The Character Set Converter

charconv is a command line utility that converts a text file into another character set encoding. Either the input or the output file must be encoded in Unicode — the tool cannot convert directly between two non-Unicode encodings. The tool is useful for converting resource files written in a local character set encoding into the standard encoding expected for the device, (e.g. UTF-8).

The names of the input and output files and how they are encoded are passed as parameters to the tool. If the input filename is omitted, the tool takes its input from stdin, and if the output filename is omitted, it writes its output to stdout.

Other possible parameters are the byte order for the file encoded in Unicode and a byte order mark. The Unicode byte order can be specified as little or big endian. Little endian is assumed by default. When converting from a foreign encoding into Unicode, -byteordermark can be specified to add a byte order mark to the Unicode output. If specified, the Unicode byte order must also be specified.

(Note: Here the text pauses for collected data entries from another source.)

According to PBEsol, TiNb2Mo3 (#35) has a Debye temperature from elastic wave velocities of 380.1 K.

[PBE0@PBE] tungsten molybdenum sulfide (WMoS4) in P-3m1: computed smallest direct gap = 2.910 eV; vs experiment: WMoS4 (alloy, P63/mmc): smallest direct gap = 1.92 eV (80 K, reflectance)
[DFT-PBEsol] Cd6SSe5 in P3m1: computed smallest direct gap = 0.431 eV
[GW (G0W0@LDA)] SnSiO4 in F-43m: computed smallest direct gap = 6.149 eV
[GW (G0W0@PBE)] indium aluminum phosphide (In3AlP4) in Cm: computed smallest direct gap = 1.732 eV; vs experiment: In3AlP4 (alloy, P63mc): band gap = 2.05 eV (nanostructure, 300 K, cathodoluminescence)
[WC] YSc3InN5 in R3m, +2.4% biaxial strain in the (0001) plane: computed smallest direct gap = 1.390 eV
[DFT (LDA)] Bi2O2Se in I4/mmm, under +4.5% shear between [100] and [001]: computed smallest direct gap = 1.309 eV
[PBE0@PBE] SiP, sheet, on the lattice of GeP: computed smallest direct gap = 3.057 eV
[WC] sodium copper sulfide (NaCuS) in P4/nmm, +3% (001) biaxial strain: computed smallest direct gap = 0.286 eV
[HSE06@PBE] GaBaBO3H2 in P6_3/m: computed smallest direct gap = 5.371 eV
[DFT-r2SCAN] orthorhombic TiLa2O5, +2% (001) biaxial strain, out-of-plane dimension fixed: computed smallest direct gap = 3.984 eV
[DFT (LDA)] lead tin oxide (PbSn3O4) in Cm: computed smallest direct gap = 1.473 eV
[DFT-r2SCAN] Sn2S3Se in Imm2, uniaxial strain ∥ [100]: -1.2%: computed smallest direct gap = 0.938 eV
[HSE06@PBE] lanthanum yttrium oxide (La3YO6) in Pm, -0.5% (001) biaxial strain: computed smallest direct gap = 5.733 eV
[DFT-HSE06] HfSi5N8 in Pm: computed smallest direct gap = 4.364 eV
[DFT-r2SCAN] tin magnesium oxide (SnMgO2) in P4mm: computed smallest direct gap = 2.096 eV
[DFT-HSE06] potassium copper bismuth iodide (K2CuBiI6) in Fm-3m: computed smallest direct gap = 1.977 eV
[DFT-PBEsol] Al3PN2 in Cmc2_1: computed smallest direct gap = 2.483 eV
[DFT-PBEsol] Cd3Zn3S5Se in P3m1: computed smallest direct gap = 1.129 eV
[HSE06@PBE] BaHfO2F2 in R3m: computed smallest direct gap = 6.393 eV
[GW (G0W0@PBE)] CdI2-type MgBr2 in P-3m1: computed smallest direct gap = 6.399 eV; vs experiment: band gap = 8.2 eV
[GW (G0W0@PBEsol)] 4H-SiC in P63mc: computed smallest direct gap = 4.284 eV; vs experiment: SiC (cubic, F-43m): smallest direct gap = 6.0 eV (300 K)
[HSE06@PBE] indium selenide (InSe), 2D sheet: computed smallest direct gap = 2.469 eV
[DFT-HSE06] ZrSiO4 in C2: computed smallest direct gap = 6.400 eV
[DFT-r2SCAN] indium gallium aluminum antimonide (InGaAlSb3) in P3m1, uniaxial strain ∥ [11-20]: +1.2% (remark: doubtful: the gap is so narrow that the bands may be crossed or inverted): computed smallest direct gap = 0.119 eV
[HSE06@PBE] Zn6SSe3Te2 in P3m1, under an applied pressure of 1.5 GPa: computed smallest direct gap = 1.190 eV
[DFT-PBE] wurtzite AlN in P63mc, -1.5% uniaxial strain along [11-20]: computed smallest direct gap = 4.161 eV; vs experiment: unstrained AlN (P63mc): band gap = 6.28 eV
[B3LYP] CdMg4O5 in I-4m2, -0.8% biaxial strain in the (001) plane: computed smallest direct gap = 3.756 eV
[DFT-PBE] gallium sulfide (GaS) in I4/mcm, under an applied pressure of 2 GPa (remark: doubtful: the gap is so narrow that the bands may be crossed or inverted): computed smallest direct gap = 0.107 eV; vs experiment: GaS (hexagonal, P63/mmc) at ambient pressure: smallest direct gap = 3.05 eV
[DFT-PBEsol] magnesium zinc oxide (Mg5ZnO6) in P31m, under +0.75% shear between [11-20] and [0001]: computed smallest direct gap = 2.793 eV
[GW (G0W0@PBE)] rutile-type SiO2, under +0.75% shear between [110] and [001]: computed smallest direct gap = 7.858 eV; vs experiment: unstrained SiO2 (P42/mnm): optical gap = 8.75 eV (single crystal, 290 K, optical absorption threshold)
[DFT-r2SCAN] calcium gallium arsenide (Ca5Ga2As6) in Pbam: computed smallest direct gap = 0.380 eV
[DFT-r2SCAN] antiperovskite PbCa3O in Pm-3m: computed smallest direct gap = 0.197 eV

The tool is invoked using charconv.bat. Data files for the supported non-Unicode character set encodings are stored as .dat files in the \epoc32\tools\charconv\ directory. In addition, the tool supports conversion both ways between Unicode and UTF-8. If no data file exists for the specified encoding, the tool terminates, and outputs an appropriate error message.

When converting a foreign-encoded input text file into Unicode, any unknown characters are replaced by the Unicode 0xFFFD character. When converting a Unicode input text file into a foreign encoding, any unknown characters are replaced by the replacement character specified in the data file.